What if we could bundle our models with our app so all the model scoring could happen our their machine and they don’t need to be online?
Well, that is exactly the solution.

We often make our models very deep to squeeze out as much accuracy as we can. But in reality a model that is 88% accurate and runs fast on an average mobile device and is very small in size is much better than a deep model that is offering 90% accurate but it’s not responsive on slow devices and increases our bundle size by big amount.

By tweaking our architecture and letting go of a few accuracy points, we often can create smaller versions of our models that are shippable in a mobile app or can be served over the web and can bring a lot of value to our users.

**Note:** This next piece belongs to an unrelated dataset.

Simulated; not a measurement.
{"formula": "TaNi3", "space_group": "I4/mmm", "property": "pair of antisites", "of": {"defect": "Ni and Ta on each other's sites", "charge": 0}, "method": {"name": "r²SCAN supercell, relaxed in a fixed cell", "program": "dft", "known_error": "It wasn't checked against measurement; in seven tests a larger cell changed it by up to 0.34 eV, and may change it by more where the two atoms aren't neighbours or leave their sites."}, "notes": ["Two nearby atoms of unlike elements, from among Ni and Ta, were exchanged in a supercell of 64 atoms that repeats every 10.2 Å, and all atoms were relaxed in the fixed cell.", "An element's sites are numbered in the order in which the structure lists them.", "The values leave out spin–orbit coupling."], "structure": {"cell": {"a": 3.599, "c": 7.416}, "sites": [["Ta", "2a", 0, 0, 0], ["Ni", "2b", 0, 0, 0.5], ["Ni", "4d", 0, 0.5, 0.25]], "relaxed_in": "r²SCAN", "starting_structure": "a measured one from the Crystallography Open Database"}, "values": {"energy_to_exchange_two_nearby_atoms_eV": 2.78}, "ground_state": {"method": "r²SCAN", "program": "dft", "energy_above_hull_meV_per_atom": 0, "magnetic_order": "none"}, "notes_on_the_results": {"notes": ["The cheapest pair is Ni2–Ta (2.58 Å), whose exchange takes 2.78 eV.", "The mean distance to the atoms that were nearest to each site goes from 2.57 to 2.62 Å with Ta on Ni2's site (3 Ta and 9 Ni, which end at 2.44 to 2.85 Å) and from 2.57 to 2.55 Å with Ni on Ta's site (11 Ni and 1 Ta, which end at 2.44 to 2.71 Å).", "The exchanged atoms' moments: Ni +0.5 μB, against +0.0 on its own site. Each is counted in a sphere whose size follows the atom's shortest bond, so part of a change can come from that. It has a moment of 0.88 μB.", "A learned potential (PET-OMat) gave DFT its first guesses, and found no other low minimum by pushing the atoms around this pair, leaving aside any in which it goes back. Also relaxed: Ni1–Ta (2.54 Å), 0.22 eV higher."]}, "run_times": {"this_property": ["The learned potential PET-OMat, relaxations of a supercell with an antisite pair (64 atoms, 2 defect positions): 27 s on 16 vCPUs (AMD EPYC).", "r²SCAN relaxation in a fixed cell, 5 runs (64 atoms, 3×3×3 k-mesh, 4 steps): from 58 s to 3.5 min (spin-polarised) on 16 vCPUs (AMD EPYC), summing to 9.8 min.", "r²SCAN single point, 2 runs (64 atoms, 3×3×3 k-mesh, spin-polarised): 1.7 to 2.7 min each on 16 vCPUs (AMD EPYC).", "r²SCAN single point, 2 runs (4 atoms): 4 s (432 k-points) and 8 s (3,200 k-points) on 4 vCPUs (AMD EPYC).", "r²SCAN single point (64 atoms, 200 k-points, spin-polarised): 5.2 min on 32 vCPUs (AMD EPYC).", "Together these used 6.7 vCPU-hours.", "Its runs, timed or not, include those on the perfect crystal."]}}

Few rules of thumb on the architecture of models:

  • Start small and go big/deep

  • Use Convolutions instead of LSTMs or GRUs wherever you can. LSTMs and GRUs are great and often times they are our only solution when not just remembering the past, but also the order of the information matters to our problem. However, there are many cases that Convolutions can offer the same accuracy if not better than LSTMs when our problem is translational invariant such as sentiment analysis or most of the computer vision problems.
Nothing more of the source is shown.